Monday, May 10, 2021

In 2019, I was camping in Death Valley and had the chance to explore the nearby base of Mount Whitney.

We noticed that a bit further on the map was the historical site of Manzanar, one of the places where Japanese-American internment took place during World War II. When we arrived, the site was gloomy and fairly empty, with a museum that echoed with recordings of voices playing on loop.

The museum was surrounded by several preserved buildings, including bathroom buildings. One of the interned women was quoted as saying that the lack of privacy even in the bathrooms, with no stalls or dividers, was one of the hardest parts of internment for her.

The Manzanar “relocation site” was located far from any major towns or cities, like most of the internment camps. Around 11,000 people were interned here, of 120,000 interned across the country. Summers in the region can be as hot as 110°F, and below freezing during winter. While I was there, it began to snow.

To keep their spirits up, interned people planned games of baseball when they weren’t working around the camp. This seems so quintessentially American for the time, as if they had started cooking apple pies.

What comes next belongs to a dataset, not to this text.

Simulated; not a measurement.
{"series": "The (31-44) twin boundary in hcp crystals", "what_changes": "the crystal", "about": "These values are gathered from the members' own records, and the series may have further members that aren't given here. A pair of members is compared in the methods that have both. The methods disagree on it if two put it in opposite orders, each by more than any stated margin, and it's otherwise too close to tell if one is within that margin. Signs are counted likewise. A percentage is null where the mean size is within the margin. Agreement between methods doesn't show that they're right.", "quantities": [{"quantity": "the boundary's energy, in J/m²", "methods_and_checks": [{"for": ["Co"], "about": "DFT at 0 K in the DFT code, on the lowest form that a search with potentials found, but for any that was set aside. The parted faces keep the boundary's repeat, with no larger reconstruction, and may keep part of the boundary. This sort missed its lab check, of clean boundaries in metals. The median of three of our higher-energy boundaries stood for a polycrystal. The energies were measured hot, and ours are at 0 K. Works of separation are unchecked."}, {"for": ["Hf", "Re", "Ru", "Zr"], "about": "DFT at 0 K in the DFT code, on the lowest form that a search with potentials found, but for any that was set aside. r²SCAN relaxed it, and PBEsol and RPBE are single points, scaled to their own bulk volumes. The parted faces keep the boundary's repeat, with no larger reconstruction, and may keep part of the boundary. This sort missed its lab check, of clean boundaries in metals. The median of three of our higher-energy boundaries stood for a polycrystal. The energies were measured hot, and ours are at 0 K. Works of separation are unchecked."}], "members": [{"member": "Co", "note": "In our bulk runs r²SCAN alone puts fcc cobalt below hcp, by 41 meV an atom, where the other three methods put it 12 to 21 above, so r²SCAN favours any fcc-like stacking here."}, {"member": "Hf", "note": "The grains are distorted even in their middles (an atom's neighbours lie up to 0.14 Å from their places), so the two boundaries interact. In our tests that often left such an energy a few per cent too low, and at most 15%.", "r²SCAN": 0.994, "PBEsol": 0.919, "RPBE": 0.917}, {"member": "Re", "note": "The grains are distorted even in their middles (an atom's neighbours lie up to 0.13 Å from their places), so the two boundaries interact. In our tests that often left such an energy a few per cent too low, and at most 15%.", "r²SCAN": 1.66, "PBEsol": 1.85, "RPBE": 1.613}, {"member": "Ru", "r²SCAN": 2.098, "PBEsol": 2.251, "RPBE": 1.923}, {"member": "Zr", "note": "In our r²SCAN single points the ω phase lies about 15 meV an atom below hcp, so an ω-like core would be favoured. Few or none of the search's random starts led straight to this form, so a lower one may well exist. With all its atoms free, the cleaved cell's thin grains or its second boundary changed, and r²SCAN's work of separation was 2.43 J/m². So the half of it around that boundary was held, which can leave the work a few per cent high. The grains are distorted even in their middles (an atom's neighbours lie up to 0.20 Å from their places), so the two boundaries interact. In our tests that often left such an energy a few per cent too low, and at most 15%. 55% of the cell's atoms fit neither grain, so this is a wide layer, perhaps of another phase, whose energy needn't be a sharp boundary's and may depend on the cell.", "r²SCAN": 0.689, "PBEsol": 0.652, "RPBE": 0.668}]}, {"quantity": "the work of separation, in J/m²", "methods_and_checks": [{"for": ["Co"], "about": "DFT at 0 K in the DFT code, on the lowest form that a search with potentials found, but for any that was set aside. The parted faces keep the boundary's repeat, with no larger reconstruction, and may keep part of the boundary. This sort missed its lab check, of clean boundaries in metals. The median of three of our higher-energy boundaries stood for a polycrystal. The energies were measured hot, and ours are at 0 K. Works of separation are unchecked."}, {"for": ["Hf", "Re", "Ru", "Zr"], "about": "DFT at 0 K in the DFT code, on the lowest form that a search with potentials found, but for any that was set aside. r²SCAN relaxed it, and PBEsol and RPBE are single points, scaled to their own bulk volumes. The parted faces keep the boundary's repeat, with no larger reconstruction, and may keep part of the boundary. This sort missed its lab check, of clean boundaries in metals. The median of three of our higher-energy boundaries stood for a polycrystal. The energies were measured hot, and ours are at 0 K. Works of separation are unchecked."}], "members": [{"member": "Co", "note": "In our bulk runs r²SCAN alone puts fcc cobalt below hcp, by 41 meV an atom, where the other three methods put it 12 to 21 above, so r²SCAN favours any fcc-like stacking here."}, {"member": "Hf", "note": "The grains are distorted even in their middles (an atom's neighbours lie up to 0.14 Å from their places), so the two boundaries interact. In our tests that often left such an energy a few per cent too low, and at most 15%.", "r²SCAN": 3.18, "PBEsol": 3.25, "RPBE": 2.65}, {"member": "Re", "note": "The grains are distorted even in their middles (an atom's neighbours lie up to 0.13 Å from their places), so the two boundaries interact. In our tests that often left such an energy a few per cent too low, and at most 15%.", "r²SCAN": 5.81, "PBEsol": 5.99, "RPBE": 4.99}, {"member": "Ru", "r²SCAN": 4.65, "PBEsol": 4.93, "RPBE": 3.83}, {"member": "Zr", "note": "In our r²SCAN single points the ω phase lies about 15 meV an atom below hcp, so an ω-like core would be favoured. Few or none of the search's random starts led straight to this form, so a lower one may well exist. With all its atoms free, the cleaved cell's thin grains or its second boundary changed, and r²SCAN's work of separation was 2.43 J/m². So the half of it around that boundary was held, which can leave the work a few per cent high. The grains are distorted even in their middles (an atom's neighbours lie up to 0.20 Å from their places), so the two boundaries interact. In our tests that often left such an energy a few per cent too low, and at most 15%. 55% of the cell's atoms fit neither grain, so this is a wide layer, perhaps of another phase, whose energy needn't be a sharp boundary's and may depend on the cell.", "r²SCAN": 2.95, "PBEsol": 3.07, "RPBE": 2.5}]}, {"quantity": "the excess volume, in Å³/Å²", "methods_and_checks": [{"for": ["Co"], "about": "DFT at 0 K in the DFT code, on the lowest form that a search with potentials found, but for any that was set aside. The parted faces keep the boundary's repeat, with no larger reconstruction, and may keep part of the boundary. This sort missed its lab check, of clean boundaries in metals. The median of three of our higher-energy boundaries stood for a polycrystal. The energies were measured hot, and ours are at 0 K. Works of separation are unchecked."}, {"for": ["Hf", "Re", "Ru", "Zr"], "about": "DFT at 0 K in the DFT code, on the lowest form that a search with potentials found, but for any that was set aside. r²SCAN relaxed it, and PBEsol and RPBE are single points, scaled to their own bulk volumes. The parted faces keep the boundary's repeat, with no larger reconstruction, and may keep part of the boundary. This sort missed its lab check, of clean boundaries in metals. The median of three of our higher-energy boundaries stood for a polycrystal. The energies were measured hot, and ours are at 0 K. Works of separation are unchecked."}], "members": [{"member": "Co", "note": "In our bulk runs r²SCAN alone puts fcc cobalt below hcp, by 41 meV an atom, where the other three methods put it 12 to 21 above, so r²SCAN favours any fcc-like stacking here."}, {"member": "Hf", "note": "The grains are distorted even in their middles (an atom's neighbours lie up to 0.14 Å from their places), so the two boundaries interact. In our tests that often left such an energy a few per cent too low, and at most 15%.", "r²SCAN": 0.11}, {"member": "Re", "note": "The grains are distorted even in their middles (an atom's neighbours lie up to 0.13 Å from their places), so the two boundaries interact. In our tests that often left such an energy a few per cent too low, and at most 15%.", "r²SCAN": 0.25}, {"member": "Ru", "r²SCAN": 0.3}, {"member": "Zr", "note": "In our r²SCAN single points the ω phase lies about 15 meV an atom below hcp, so an ω-like core would be favoured. Few or none of the search's random starts led straight to this form, so a lower one may well exist. With all its atoms free, the cleaved cell's thin grains or its second boundary changed, and r²SCAN's work of separation was 2.43 J/m². So the half of it around that boundary was held, which can leave the work a few per cent high. The grains are distorted even in their middles (an atom's neighbours lie up to 0.20 Å from their places), so the two boundaries interact. In our tests that often left such an energy a few per cent too low, and at most 15%. 55% of the cell's atoms fit neither grain, so this is a wide layer, perhaps of another phase, whose energy needn't be a sharp boundary's and may depend on the cell.", "r²SCAN": 0.05}]}]}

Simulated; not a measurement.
{"formula": "SrSi7N10", "space_group": "Pc", "property": "point defect", "of": {"defect": "P on Si's site", "site": ["Si", "2a", 0.6548, 0.3805, 0.2811]}, "method": {"name": "r²SCAN supercell at one k-point, searched from several starting structures in PBEsol, corrected for its size, and set against HSE06's band edges", "program": "VASP 6.6.1, with our DFT code for the band edges and the permittivity, and pydefect 0.10.1 for the correction"}, "notes": ["The remaining notes are on the crystal's structure and ground state.", "The gap in r²SCAN is typically 20 to 30% too narrow, by our tests."], "caution": "Some of these results are doubtful; see the notes after them.", "structure": {"cell": {"a": 6.835, "b": 6.729, "c": 9.61, "beta": 106.11}, "sites": [["Sr", "2a", 0.005, 0.0507, 0.0054], ["Si", "2a", 0.1015, 0.3761, 0.3556], ["Si", "2a", 0.2852, 0.3654, 0.6721], ["Si", "2a", 0.4121, 0.0258, 0.3372], ["Si", "2a", 0.467, 0.3708, 0.9773], ["Si", "2a", 0.5972, 0.0267, 0.649], ["Si", "2a", 0.6548, 0.3805, 0.2811], ["Si", "2a", 0.8419, 0.395, 0.5913], ["N", "2a", 0.0635, 0.3821, 0.532], ["N", "2a", 0.2037, 0.156, 0.3335], ["N", "2a", 0.2471, 0.416, 0.8405], ["N", "2a", 0.3827, 0.1317, 0.6879], ["N", "2a", 0.4524, 0.4619, 0.1411], ["N", "2a", 0.5043, 0.1175, 0.9931], ["N", "2a", 0.6319, 0.1298, 0.3006], ["N", "2a", 0.6644, 0.4986, 0.4406], ["N", "2a", 0.7952, 0.1659, 0.6437], ["N", "2a", 0.872, 0.422, 0.2263]], "relaxed_in": "r²SCAN", "starting_structure": "a calculated one from the Materials Project"}, "values": {"host_band_gap_eV": 5.32, "stable_charges": [1, -1], "further_charges_may_be_stable": true, "transition_levels": [{"charges": "+1/-1", "above_valence_band_eV": 4.17, "below_conduction_band_eV": 1.15}], "formation_energy_with_fermi_level_at_valence_band_top_eV": {"+1": -1.67, "-1": 6.67}, "formation_energy_with_fermi_level_in_mid_gap_eV": 0.99, "growth_for_these_energies": {"favours_the_defect": "most", "chemical_potentials_from_elements_at_0_K_eV": {"P": -0.35, "Si": -1.49}, "in_equilibrium_with": ["the phases into which the crystal would decompose, in its place", "solid Si₃N₄ from the Materials Project", "solid Sr₂Si₅N₈ from the Materials Project", "solid Sr₃P₄ from the Materials Project", "solid SrP₂N₄ from the Materials Project"]}}, "ground_state": {"method": "r²SCAN", "program": "our DFT code", "energy_above_hull_meV_per_atom": 16, "magnetic_order": "none"}, "notes_on_the_results": {"notes": ["Charges from +1 to −3 were calculated, in a supercell of 72 atoms whose images lie 9.6 Å apart. There, at one mean-value k-point, away from Γ, VASP relaxed 22 defect structures with PBEsol, and then, with r²SCAN, the best at each charge that the defect held. A relaxation stops, often at its first step in the second functional, once it is predicted to gain under 4 meV more in the first or 8 meV in the second, and that gain is counted. One that runs out of steps may have up to 50 meV left. The size correction (after Kumagai and Oba) uses a static permittivity of 9 to 25 by axis. Of three sites it is on the one that is lowest at a charge of +1, by 0.04 and 0.09 eV in PBEsol. Its other charges were started only there, and on another site its levels may differ. Of the seven sites that Si has, only three were calculated.", "Aligned by the mean electrostatic potential, HSE06's valence-band top lies 0.64 eV below r²SCAN's, and its conduction-band bottom 0.11 eV above r²SCAN's, whose gap is 4.57 eV with the supercell's settings. Unless it is said below, a deep level stays put while those edges move, so its depth changes by that edge's shift.", "The level (+1/−1) is where those two charges cross, but the charge 0 may be stable between them, since the search for a trapped electron found only one that has at most a quarter of its orbital on any one atom, and whose depth this method can't give. Such a carrier can still be a small polaron that one atom shares with its neighbours. By r²SCAN or r²SCAN+rVV10, with the self-interaction taken out, most that we examined had over two thirds of their orbital on seven atoms. The charge of −1 may not be stable at all, since the state at a charge of 0 may lie lower.", "At a charge of +1, it has 4 N at 1.64 Å, where Si had 4 N at 1.72 Å. At a charge of −1, it has 3 N at 1.59 to 1.72 Å, where Si had 4 N at 1.72 Å (of which 1 N is now 3.00 Å away), and lies 0.9 Å off the site. At a charge of −3, it has 3 N at 1.69 Å, where Si had 4 N at 1.72 Å (of which 1 N is now 2.93 Å away), and one N atom has moved 1.3 Å away from the defect's site.", "These energies put the crystal 16 meV per atom above its competing phases of other formulas, which is within the functional's error, so it is taken as level with them, which narrows the chemical potentials' range or fixes them.", "The following capture's numbers are only for information, and aren't settled, since the energy of one of its two charges isn't. At a charge of −3 the defect can capture a hole from the valence-band top, which frees 4.87 eV. The atoms then move, by 16.3 amu^½ Å in mass-weighted distance, and give 1.98 eV to phonons, so the emission peaks at 2.89 eV. By the forces that set off that motion, the phonons' mean energy is 61 meV, and so the Huang–Rhys factor is 32. That makes the band 0.82 eV wide at half its height in the cold, and 0.90 eV at 300 K. The two states' parabolas cross 1.1 eV up, which is the classical barrier to capture without light. Any error in HSE06's gap passes into these energies. This capture is at the level (−2/−3), 4.87 eV above the valence-band top and 0.46 eV below the conduction-band bottom. That isn't among the levels above, since the state at a charge of −2 misses being stable by 0.10 eV where it comes nearest. In that state, with one unpaired electron and 45% of the atoms' spin on one P, one N and one Si, it has 3 N at 1.61 to 1.82 Å, where Si had 4 N at 1.72 Å (of which 1 N is now 3.06 Å away), and lies 1.0 Å off the site.", "These further numbers aren't settled. A state at a charge of 0 isn't counted, since a carrier might trap itself more deeply. If it is counted, then by r²SCAN's own states, at +1, 0, −1, −2 and −3, the metastable (+1/0) lies 0.54 eV below the conduction-band bottom. At a charge of 0 the search for a trapped electron found one that is bound by 1.04 eV, but only 18% of it lies on its leading atom. The distortion that traps the electron costs 1.98 eV, so that its light would peak at 2.30 eV.", "At a charge of −3, but for the move of the conduction-band bottom to HSE06's, electrons are bound hardly more deeply than in the perfect crystal, if at all, and may lie on the host. So that charge isn't counted. Whether a charge more negative than −1 is stable isn't known, since that turns on an energy that this method can't give.", "These numbers aren't settled, and are only for information. With the Fermi level at the valence-band top, the formation energy came out at 11.75 eV at a charge of −2 and 16.61 eV at −3. Counted from the valence-band top, the runs put the level (−1/−3) at 4.97 eV.", "N₂ is taken as no richer than at 1000 K and 1 bar, and all else is at 0 K. With the Fermi level less than 1.67 eV above the valence-band top its energy is below zero, so it would form until it had pushed the Fermi level back.", "Only the nearest neighbours are listed, so longer bonds may be left out. HSE06 often makes so wide a gap too narrow, by a few tenths of an eV or, in the widest, by over 2 eV, so levels may lie further from one edge or both than is given, and one just inside the true gap may be missed. The edges' error also passes into the formation energies of charged states, and of those with a shallow or localised carrier."], "on_the_method": {"known_error": "Twenty donors' levels were 0.15 eV from measured ones on average, but the seven deeper than 0.1 eV were 0.4 off and the worst 1.4; formation energies were 0.5 eV off for Schottky and Frenkel pairs, nearly all in halides, and a like calculation of neutral oxygen vacancies was 0.8 eV off."}}, "run_times": {"this_property": ["Our DFT code, r²SCAN single point (36 atoms, 24 k-points): 22 s on 4 vCPUs (AMD EPYC).", "Our DFT code, HSE06 single point with band energies (36 atoms, 12 k-points, bands at 1 k-point): 1.8 min on 16 vCPUs (AMD EPYC).", "Our DFT code, r²SCAN single point with band energies (36 atoms, 48 k-points, bands at 4 k-points): 13 s on 16 vCPUs (AMD EPYC).", "Our DFT code, r²SCAN DFPT Γ-point phonons, permittivity and Born charges with their ground state (36 atoms, 24 k-points, further k-points of its own for the field's response): 1.7 min on 16 vCPUs (AMD EPYC).", "pydefect, finite-size charge corrections, 33 runs: 2 to 4 s each on 4 vCPUs (AMD EPYC), summing to 91 s.", "Its runs, timed or not, include those on the perfect crystal, and any on an element, but not those behind its hull of competing phases."]}}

Internment lasted about three years, when the war ended. After release, people were not entitled to have their homes or property back. It felt strange visiting one of the dark parts of American history that is not entirely edited out of the K-12 curriculum.

One of my great-grandfathers served in the Japanese army during WWII, and one served in the US forces.

Though I had read about Japanese internment in history books, it seemed much more real to be standing there shivering in the icy wind.